Thursday, December 2, 2010

On Selflessness and Rejection

This is the “speechless” edition of The Writing Life.

1. The Good Speechless
I follow the blogs and tweets of several literary agents and writers. I’m utterly dumbfounded by the generosity of some to help up-and-coming writers. AuthoressAnon, a writer trying to get published herself, actually hosts contests where agents agree to critique other writers’ work. Yeah, that’s right. Everyone’s work but her own. I recently got accepted into one of the contests called the Baker’s Dozen Agent Auction. On December 4, a snippet of my book will be posted with those of 39 other writers.

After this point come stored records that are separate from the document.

[HSE06] La3InO6 (Ia-3): calculated min. direct gap = 3.33 eV
[HSE06] HfSi2O6 (C2/c): calculated min. direct gap = 6.45 eV, calculated Eg^SOC = 6.37 eV
[HSE06] MgZr2O5 (Cmcm): calculated min. direct gap = 6.16 eV
[HSE06] sodium tellurate(IV) (Na2TeO3) (P2_1/c): calculated min. direct gap = 4.37 eV, calculated Eg^SOC = 4.30 eV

{"compound": "H2_i molecule in a-In-Ga-Zn-O at an In:Ga:Zn atomic ratio of 2:2:1", "method": "HISS", "remark": "a learned potential made the glass; not checked against measurements", "site-to-site standard deviation of the lowest activation energy for a single H2 hop (sites beside voids, charge 0) [eV]": 0.28, "std. dev. among sites neighboring voids of the lowest single-hop activation barrier from H2 to one metal-coordinated H plus a hydroxyl (charge 0) [eV]": 0.33}
{"compound": "an interstitial H2 molecule in amorphous In-Ga oxide (In:Ga = 2:1)", "method": "HSE06 hybrid DFT", "remark": "a learned potential made the glass; not checked against measurements", "std. dev. among sites neighboring voids of the lowest single-hop activation barrier from H2 to one metal-coordinated H plus a hydroxyl (charge 0) [eV]": 0.25, "site-to-site standard deviation of the lowest activation energy for a single H2 hop (sites beside voids, charge 0) [eV]": 0.37}
{"compound": "H2_i molecule in a-In-Ga-Zn-O at an In:Ga:Zn atomic ratio of 2:1:3", "method": "HSE06 (relaxed in HSE06)", "remark": "a learned potential made the glass; not checked against measurements", "std. dev. among sites neighboring voids of the lowest single-hop activation barrier from H2 to one metal-coordinated H plus a hydroxyl (charge 0) [eV]": 0.18, "site-to-site standard deviation of the lowest activation energy for a single H2 hop (sites beside voids, charge 0) [eV]": 0.37}
{"compound": "interstitial H2 molecule in a-InGaO with In:Ga = 1:2", "method": "DD-PBE0", "remark": "a learned potential made the glass; not checked against measurements", "std. dev. among sites neighboring voids of the lowest single-hop activation barrier from H2 to one metal-coordinated H plus a hydroxyl (charge 0) [eV]": 0.19, "site-to-site standard deviation of the lowest activation energy for a single H2 hop (sites beside voids, charge 0) [eV]": 0.55}
{"compound": "an interstitial H2 molecule in amorphous In2O3", "method": "DD-PBE0", "remark": "a learned potential made the glass; not checked against measurements", "site-to-site standard deviation of the lowest activation energy for a single H2 hop (sites beside voids, charge 0) [eV]": 0.37, "std. dev. among sites neighboring voids of the lowest single-hop activation barrier from H2 to one metal-coordinated H plus a hydroxyl (charge 0) [eV]": 0.03}
{"compound": "interstitial H2 molecule in a-InZnO with In:Zn = 5:1", "method": "HISS", "remark": "a learned potential made the glass; not checked against measurements", "std. dev. among sites neighboring voids of the lowest single-hop activation barrier from H2 to one metal-coordinated H plus a hydroxyl (charge 0) [eV]": 0.26, "site-to-site standard deviation of the lowest activation energy for a single H2 hop (sites beside voids, charge 0) [eV]": 0.51}
{"compound": "H2_i molecule in a-In-Ga-Zn-O at an In:Ga:Zn atomic ratio of 5:1:6", "method": "HSE06 (relaxed in HSE06)", "remark": "a learned potential made the glass; not checked against measurements", "std. dev. among sites neighboring voids of the lowest single-hop activation barrier from H2 to one metal-coordinated H plus a hydroxyl (charge 0) [eV]": 0.24, "site-to-site standard deviation of the lowest activation energy for a single H2 hop (sites beside voids, charge 0) [eV]": 0.33}
{"compound": "interstitial H2 molecule in a-InZnO with In:Zn = 1:5", "method": "r2SCAN meta-GGA", "remark": "a learned potential made the glass; not checked against measurements", "std. dev. among sites neighboring voids of the lowest single-hop activation barrier from H2 to one metal-coordinated H plus a hydroxyl (charge 0) [eV]": 0.17, "site-to-site standard deviation of the lowest activation energy for a single H2 hop (sites beside voids, charge 0) [eV]": 0.14}
{"compound": "an interstitial H2 molecule in amorphous In-Ga-Zn oxide (In:Ga:Zn = 2:1:1)", "method": "DD-PBE0", "remark": "a learned potential made the glass; not checked against measurements", "std. dev. among sites neighboring voids of the lowest single-hop activation barrier from H2 to one metal-coordinated H plus a hydroxyl (charge 0) [eV]": 0.18, "site-to-site standard deviation of the lowest activation energy for a single H2 hop (sites beside voids, charge 0) [eV]": 0.32}
{"compound": "(H2)_i in low-density a-InGaZnO4 (ρ = 5.24 g cm⁻³)", "method": "r2SCAN meta-GGA", "remark": "a learned potential made the glass; not checked against measurements", "std. dev. among sites neighboring voids of the lowest single-hop activation barrier from H2 to one metal-coordinated H plus a hydroxyl (charge 0) [eV]": 0.22, "site-to-site standard deviation of the lowest activation energy for a single H2 hop (sites beside voids, charge 0) [eV]": 0.56}
{"compound": "H2_i molecule in a-In-Ga-Zn-O at an In:Ga:Zn atomic ratio of 3:1:1", "method": "HSE06 (relaxed in HSE06)", "remark": "a learned potential made the glass; not checked against measurements", "std. dev. among sites neighboring voids of the lowest single-hop activation barrier from H2 to one metal-coordinated H plus a hydroxyl (charge 0) [eV]": 0.20, "site-to-site standard deviation of the lowest activation energy for a single H2 hop (sites beside voids, charge 0) [eV]": 0.56}
{"compound": "H2_i molecule in a-In-Ga-Zn-O at an In:Ga:Zn atomic ratio of 2:1:2", "method": "r2SCAN meta-GGA", "remark": "a learned potential made the glass; not checked against measurements", "std. dev. among sites neighboring voids of the lowest single-hop activation barrier from H2 to one metal-coordinated H plus a hydroxyl (charge 0) [eV]": 0.03, "site-to-site standard deviation of the lowest activation energy for a single H2 hop (sites beside voids, charge 0) [eV]": 0.28}
{"compound": "interstitial H2 molecule in a-InGaO with In:Ga = 1:1", "method": "DD-PBE0", "remark": "a learned potential made the glass; not checked against measurements", "std. dev. among sites neighboring voids of the lowest single-hop activation barrier from H2 to one metal-coordinated H plus a hydroxyl (charge 0) [eV]": 0.13, "site-to-site standard deviation of the lowest activation energy for a single H2 hop (sites beside voids, charge 0) [eV]": 0.40}
{"compound": "H2_i molecule in a-In-Ga-Zn-O at an In:Ga:Zn atomic ratio of 1:4:1", "method": "DD-PBE0", "remark": "a learned potential made the glass; not checked against measurements", "site-to-site standard deviation of the lowest activation energy for a single H2 hop (sites beside voids, charge 0) [eV]": 0.54, "std. dev. among sites neighboring voids of the lowest single-hop activation barrier from H2 to one metal-coordinated H plus a hydroxyl (charge 0) [eV]": 0.33}
{"compound": "an interstitial H2 molecule in amorphous In-Ga-Zn oxide (In:Ga:Zn = 4:1:1)", "method": "HISS", "remark": "a learned potential made the glass; not checked against measurements", "std. dev. among sites neighboring voids of the lowest single-hop activation barrier from H2 to one metal-coordinated H plus a hydroxyl (charge 0) [eV]": 0.26, "site-to-site standard deviation of the lowest activation energy for a single H2 hop (sites beside voids, charge 0) [eV]": 0.57}
{"compound": "interstitial H2 molecule in a-InGaO with In:Ga = 3:1", "method": "r2SCAN meta-GGA", "remark": "a learned potential made the glass; not checked against measurements", "std. dev. among sites neighboring voids of the lowest single-hop activation barrier from H2 to one metal-coordinated H plus a hydroxyl (charge 0) [eV]": 0.16, "site-to-site standard deviation of the lowest activation energy for a single H2 hop (sites beside voids, charge 0) [eV]": 0.69}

Thirteen agents (and the public) will then give feedback on said snippets. Priceless!

Then, earlier in the week the Knight Literary Agency hosted a similar contest in hopes of finding a new client by Christmas. More than 180 writers sent in three pages of their manuscripts. Deidre Knight and her fellow agents chose 50 writers to send in three chapters. Later, the field will be whittled down until they find an author worth representing. I didn’t make the cut but I’m heartened to see busy publishing professionals adding extra work to their schedules just to offer another opportunity for writers to get a leg in the door.

2. The Bad Speechless
In both these contests (and on Twitter) I read of instances of disgruntled writers acting out, sending negative rebuttals and insults when rejected. Not only is this rude, it’s dumb. So dumb. The publishing industry is small and word spreads fast. Rejection is part of publishing. Move on and improve your work.

Since most of my blog readers are NOT writers, here are my general thoughts on 1 and 2 above.
  • Everywhere and everyday, people do thoughtful, selfless things. We only have take notice – and hopefully say thank you. Maybe we might try being selfless!
  • We all tend to take things too personally: not getting asked on a second date, getting a grumpy sales person, having our food order come out incorrect. The list goes on and on. Let’s take some advice from the Four Agreements: don’t take things personally, be impeccable with your word, don’t make assumptions, and always do your best. The world is a happier place for all of us when we take this advice.